The problem turned out to be the code that found the 8.3 filename: it did the longfi~1.bin, checked to see if that file existed and if so, incremented to longfi~2.bin, then checked that... but never did the checksum trick described here, just kept iterating. (bear in mind this was a tiny 8-bit microcontroller that didn't have the RAM to just read all the directory entries at once and keep them around for comparison) Finding the proper 8.3 filename this way took longer than the timeout period after 104 collisions.
Of course, we only cared about the long filename and never saw the 8.3 filename, so my fix was simply to use an appropriate hash of the long filename to ensure a good probability of uniqueness.
If the checksums collide, then the number after the tilde is incremented again, (eg. SOBC84~2.ASP). This time, it won't stop at ~4, so you can go up to ~10 and beyond. The file name will be shortened accordingly to fit the number in (eg. SOBC8~10.ASP). This was tested on Windows 7 x64.
And now the last question, how far can you take that logic? What happens at 1,000,000 (one million file names generated) when there are no more characters left to remove from the left side?
A directory is stored as a linked list of clusters like regular files, and the 32-bit filesize field is irrelevant for a directory, so it theoretically could be as big as the whole volume - just keep adding clusters to the chain.
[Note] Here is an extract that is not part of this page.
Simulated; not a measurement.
{"formula": "Tl2Pu2Cl7", "space_group": "Cmmm", "property": "magnetic ordering temperature, exchange couplings and magnons", "method": {"name": "r²SCAN linear response, with a classical Monte Carlo", "program": "The DFT code and UppASD 6.0.2", "known_error": "Our tests had too few crystals with such spins to give its error, but a weak ferromagnet's temperature can be over ten times too high."}, "notes": ["These values belong to the calculated collinear order, which may well not be the real one, and another order would have others.", "The spins are turned slightly, with all the electrons free to relax, and the energy is mapped on E = −Σ J e·e over pairs of unit vectors, so a positive J favours parallel spins.", "The response is on a k-mesh of 343 points, with 122 empty bands and a smearing of 0.1 eV.", "The response leaves out the U with which the crystal was relaxed.", "The Curie–Weiss temperature is much rougher than an ordering temperature, and can have the wrong sign where couplings compete.", "The remaining notes are on the crystal's structure and ground state.", "The ground state's moments on plutonium are the spins alone, without the orbital moments that spin–orbit coupling brings. The real moments on plutonium, and their order, may be quite different, and in many such metals they vanish.", "r²SCAN+U can choose the wrong magnetic order, or give one to a crystal that really has none."], "caution": "Some of these results are doubtful; see the notes after them.", "values": {"curie_temperature_K": null}, "structure": {"cell": {"a": 8.919, "b": 10.549, "c": 7.217}, "sites": [["Tl", "4g", 0.2757, 0, 0], ["Pu", "4j", 0, 0.2228, 0.5], ["Cl", "2c", 0.5, 0, 0.5], ["Cl", "4k", 0, 0, 0.2635], ["Cl", "8m", 0.25, 0.25, 0.2561]], "relaxed_in": "r²SCAN+U (U = 1 eV on Pu)", "starting_structure": "a calculated one from the Alexandria database"}, "ground_state": {"method": "r²SCAN+U", "program": "dft", "energy_above_hull_meV_per_atom": 36, "magnetic_order": "ferromagnetic", "kind_of_order_is_decided_in_this_method": false}, "notes_on_the_results": {"notes": ["Because of the f moments of Pu, none of the figures below is given as a value.", "An oxide or a halide without a gap is often a false metal, whose couplings can be far from the real crystal's.", "In this calculation it is a metal. Its spins are Pu 5.50 μB, with what they induce around them. Spin–orbit coupling is left out, and the functional describes the f moments of Pu badly, so what follows may be far from the truth.", "The chief couplings in meV, each with the first atom's number of such neighbours: Pu–Pu +5.83 (2 at 4.50 Å), +1.05 (1 at 4.70 Å), +4.10 (1 at 5.85 Å), +0.02 (2 at 7.22 Å).", "All of one atom's couplings add up to: Pu +17.3 meV. The model fades them out between 7 and 14 Å, and each sum is of the faded ones, though the chief couplings are given whole.", "In the model this order is stable against every small turn, so no spiral, canting or other order lies lower.", "In a classical Monte Carlo (UppASD) it orders at 32 K, against 67 K in mean field. In one direction its order has next to no stiffness, since its layers or chains are hardly coupled or since couplings cancel, and a lone layer or chain of such spins never quite orders. So the Monte Carlo's figure is only an estimate: the temperature at which the order spreads across the finite sample that was simulated, or across one of its layers. Whether and where the real crystal orders would depend on its anisotropy and on quantum fluctuations, which are left out. The Curie–Weiss temperature is +67 K.", "Magnons, by UppASD's linear spin-wave theory without anisotropy: their band is 12 meV wide, and the stiffness D of ħω = Dq² is 11 meV Å², the geometric mean of three principal values that run from 1.1 to 46. That is an exchange stiffness A of 0.14 pJ/m. The higher magnons would be broadened by the electrons' spin flips.", "The remaining notes are on the crystal's structure and ground state.", "The magnetic order is undecided, since the lowest states are too close to rank with confidence.", "The crystal comes out as a metal with its U, which suits insulators: a U favours moments, and an order of charges or orbitals that would open a gap can be missed."]}, "run_times": {"this_property": ["r²SCAN single point (11 atoms, 48 k-points, spin-polarised, light settings): 45 s on 4 vCPUs (Intel Xeon).", "r²SCAN single point with exchange couplings (11 atoms, 7×7×7 k-mesh, spin-polarised): 19 min on 32 vCPUs (Intel Xeon).", "UppASD, classical Heisenberg Monte Carlo temperature scan with the model's ground state and spin waves (2 spins and 68 couplings per cell, supercells of some thousands of spins): 38 s on 16 vCPUs (AMD EPYC).", "Together these used 11 vCPU-hours."]}}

Filesystem drivers may give up long before then, and access to such a huge directory would be very slow, but there's nothing in the filesystem structures itself that would prevent it. I've written FAT code for an embedded device that I can confidently say would have no problems with large directories, since it'll just keep following the cluster chain to the end.
Actually, it doesn't look like it. It might need to be a race condition done with a program (delete the old files to keep it going to a million). Might be tricky.